Braided Double-Cross: Intense attraction, sexual ecstasy, and long-term dreams ignite this set of contemporary American love sonnets that reflect the conflicting emotions and unspoken expectations that surface in the eruption of breakdown and breakup. The set, my first run of poems composed as a series, explores passions that sugarcoat realities and betrayals. Sometimes something so truly hot leaves a lover branded for life.

Blue Rock: Continuing in the conflicted passions line, these poems reflect attraction, romance, and the aftermath in today’s society. Just groove to their beat.

Trumpet of the Coming Storm: Admittedly polemic, these are brimming with buried anger erupting at last. Sometimes you just can’t ignore politics, even in a historical perspective.

Hamlet, a Village of Gargoyles: This playful investigation of human identities alternates between gossipy and confessional, set within the context of close community. The collection now hits me as somehow prescient, considering that I’m now living in a real village with characters I hadn’t considered. The tone is contemporary with nods to Shakespeare and Chaucer.

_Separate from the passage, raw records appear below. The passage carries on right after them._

Relaxed surfaces of CaCoSi2 (R-3m)

Miller indices refer to the conventional cell with roughly a = 3.9 Å, c = 15.4 Å. A slab's termination, or an adsorbate's site, needn't be the most stable one. Unless it was free, the lattice is the bulk crystal's, which may come from another functional.

A (0001) slab (3 Ca, 3 Co and 6 Si atoms, net moment 1 μB), relaxed in r2SCAN with the first 4 atoms held:
12
Lattice="3.8691 0 0 -1.9346 3.3508 0 0 0 28.8196" pbc="T T F"
Si 0 2.234 12.794
Co 1.935 1.117 13.383
Si 0 0 13.972
Ca 0 2.234 16.025
Si 0 0 7.574
Co 0 2.234 8.208
Si 1.935 1.117 8.588
Ca 0 0 10.774
Si 1.935 1.117 18.093
Co 0 0 18.587
Si 0 2.234 19.313
Ca 1.935 1.117 21.178

A (0001) slab (6 Ca, 6 Co and 12 Si atoms, net moment 4.7 μB), relaxed in r2SCAN:
24
Lattice="3.8691 0 0 0 6.7015 0 0 0 30.8726" pbc="T T F"
Ca 0 6.649 7.722
Si 0 2.291 9.506
Si 1.935 5.531 9.562
Co 1.935 1.119 10.089
Co 0 4.473 10.282
Si 1.935 3.328 10.685
Si 0 0.022 10.754
Ca 0 2.244 12.787
Ca 1.935 5.577 12.788
Si 1.935 1.117 14.849
Si 0 4.467 14.851
Co 0 0 15.436
Co 1.935 3.351 15.436
Si 0 2.235 16.022
Si 1.935 5.584 16.024
Ca 1.935 1.124 18.085
Ca 0 4.458 18.086
Si 0 6.679 20.119
Si 1.935 3.374 20.188
Co 0 2.229 20.59
Co 1.935 5.583 20.783
Si 1.935 1.17 21.311
Si 0 4.411 21.367
Ca 0 0.052 23.151

A (10-14) slab (5 Ca, 5 Co and 10 Si atoms, net moment 4.6 μB), relaxed in r2SCAN:
20
Lattice="3.8691 0 0 0 6.9197 0 0 0 26.2002" pbc="T T F"
Si 0 2.788 7.537
Ca 1.935 0.443 7.967
Co 1.935 3.697 8.158
Si 0 5.01 8.401
Si 1.935 4.872 10.055
Co 0 6.084 10.487
Ca 0 2.603 10.579
Si 1.935 0.317 11.012
Si 0 0.122 12.596
Co 1.935 1.296 13.1
Ca 1.935 4.756 13.1
Si 0 2.471 13.605
Si 1.935 2.276 15.188
Ca 0 6.91 15.621
Co 0 3.428 15.714
Si 1.935 4.641 16.146
Si 0 4.502 17.799
Co 1.935 5.816 18.043
Ca 1.935 2.15 18.233
Si 0 6.724 18.663

A (1 0 -1 10) slab (8 Ca, 8 Co and 16 Si atoms, net moment 4.6 μB), relaxed in r2SCAN with the first 12 atoms held:
32
Lattice="3.8691 0 0 0 12.3561 0 0 0 26.5387" pbc="T T F"
Co 0 2.909 11.809
Si 1.935 4.17 11.754
Ca 1.935 9.087 11.809
Si 1.935 1.647 11.864
Co 1.935 5.938 13.242
Si 0 7.199 13.187
Ca 0 12.116 13.242
Si 0 4.676 13.297
Si 1.935 10.228 14.62
Ca 1.935 2.788 14.675
Si 1.935 7.705 14.73
Co 0 8.966 14.675
Ca 0 12.163 7.651
Si 1.935 10.391 8.847
Si 1.935 8.003 9
Ca 1.935 2.919 9.057
Co 0 9.089 9.211
Si 0 1.143 10.264
Ca 0 6.133 10.416
Si 0 10.948 10.457
Co 1.935 12.17 10.502
Si 0 0.851 16.145
Ca 0 5.823 16.051
Co 1.935 12.011 16.066
Si 0 10.729 16.206
Co 0 2.693 17.456
Si 1.935 3.873 17.531
Si 1.935 1.404 17.57
Ca 1.935 8.845 17.586
Co 1.935 5.79 18.646
Si 0 4.529 18.877
Si 0 6.87 18.905

A (10-17) slab (12 Ca, 12 Co and 24 Si atoms, net moment 7.7 μB), relaxed in r2SCAN:
48
Lattice="3.8691 0 0 0 18.8734 0 0 0 26.2778" pbc="T T F"
Ca 0 18.616 7.585
Si 0 4.967 8.309
Si 1.935 14.338 8.342
Si 1.935 16.706 8.541
Co 1.935 5.999 8.715
Si 0 7.275 8.711
Co 0 15.362 8.71
Ca 0 12.222 9.344
Ca 1.935 2.846 9.365
Si 1.935 7.678 10.171
Si 0 17.035 10.198
Si 0 0.759 10.329
Co 0 8.869 10.37
Si 1.935 10.157 10.407
Co 1.935 18.226 10.403
Ca 0 5.56 11.337
Ca 1.935 14.994 11.293
Si 1.935 0.97 11.97
Si 0 10.411 12.035
Co 0 2.242 12.167
Co 1.935 11.682 12.171
Si 0 12.909 12.346
Si 1.935 3.481 12.353
Ca 0 17.767 13.115
Ca 1.935 8.326 13.163
Si 0 3.739 13.925
Si 1.935 13.185 13.931
Co 1.935 4.979 14.111
Co 0 14.411 14.107
Si 1.935 15.682 14.243
Si 0 6.25 14.308
Ca 1.935 1.661 14.941
Ca 0 11.1 14.985
Si 1.935 6.461 15.949
Co 0 7.868 15.875
Si 0 15.937 15.871
Co 1.935 17.225 15.908
Si 1.935 9.059 16.079
Si 0 18.416 16.107
Ca 0 4.374 16.913
Ca 1.935 13.872 16.933
Co 0 1.221 17.563
Co 1.935 10.732 17.568
Si 1.935 18.818 17.567
Si 0 9.388 17.737
Si 0 11.755 17.936
Si 1.935 2.253 17.969
Ca 1.935 7.478 18.692

A (0001) slab (2 Ca, 2 Co and 4 Si atoms), relaxed in RPBE with the first 4 atoms held:
8
Lattice="3.9139 0 0 -1.9569 3.3895 0 0 0 23.6844" pbc="T T F"
Ca 0 0 10.809
Si 0 2.26 12.876
Co 1.957 1.13 13.492
Si 0 0 14.107
Si 0 0 7.558
Co 0 2.26 8.219
Si 1.957 1.13 8.635
Ca 0 2.26 16.023

A (0001) slab (2 Ca, 2 Co and 4 Si atoms), relaxed in RPBE with the first 4 atoms held:
8
Lattice="3.9139 0 0 -1.9569 3.3895 0 0 0 23.6844" pbc="T T F"
Si 0 0 6.308
Co 0 2.26 6.97
Si 1.957 1.13 7.385
Ca 0 0 9.559
Si 0 2.26 11.61
Co 1.957 1.13 12.118
Si 0 0 12.876
Ca 0 2.26 14.76

A (0001) slab with N added as an adsorbate (6 Ca, 6 Co, 1 N and 12 Si atoms), relaxed in RPBE with the first 12 atoms held:
25
Lattice="0 6.779 0 -5.8708 3.3895 0 0 0 23.6844" pbc="T T F"
Si 0 0 6.308
Si -1.957 3.39 6.308
Si -3.914 6.779 6.308
Co -3.914 2.26 6.97
Co 0 2.26 6.97
Co -1.957 5.649 6.97
Si -1.957 1.13 7.385
Si -3.914 4.519 7.385
Si 0 4.519 7.385
Ca 0 0 9.559
Ca -1.957 3.39 9.559
Ca -3.914 6.779 9.559
Si -3.926 2.267 11.627
Si -5.867 5.639 11.627
Si -1.946 5.652 11.627
Co -1.953 1.128 12.06
Co -3.917 4.518 12.078
Co 0 4.522 12.078
Si -0.003 0.002 12.929
Si -1.957 3.385 12.868
Si -3.909 6.781 12.868
N -0.004 0.002 14.708
Ca -3.922 2.265 14.809
Ca -0.002 2.256 14.81
Ca -1.954 5.653 14.81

Ebook formatting does limit the visual array of what you would otherwise find on a defined page of paper, but it does make my daring work available inexpensively around the world. I can live with that and so can you, especially if you’re reading on a smart phone.

I promise, there will be more.

You can find these in the digital platform of your choice at Smashwords, the Apple Store, Barnes & Noble’s Nook, Scribd, Sony’s Kobo, and other fine ebook retailers. Or you can ask your local library to obtain them.

Acid test poet: Ted Berrigan (1934-1983)

Encountering a trio of his Sonnets in an issue of the Paris Review my senior year of college blew me away. First, by the fact that their iambic pentameter had been cut into lacy fragments but also that the remaining threads were made more powerful and light-filled as a result. Or, “oh, for the loving” (expletive), as he wrote. These were more like the collages of Robert Rauschenberg than the corseted stanzas of Shakespeare.

The fuller set, published in 1964, advanced the impact, especially in seeing how the collection came together as a series of essentially three poems that kept getting reassembled in new ways. Variations on a theme, as it were.

These were unmistakably urban, cigarette smoky, and not so secretly drug-infused.

They inspired my own set of American sonnets, The Braided Double-Cross.

As a reader, they also point me toward John Berryman and John Ashbery.

I love his definition of a poem as a miniature wind-up toy.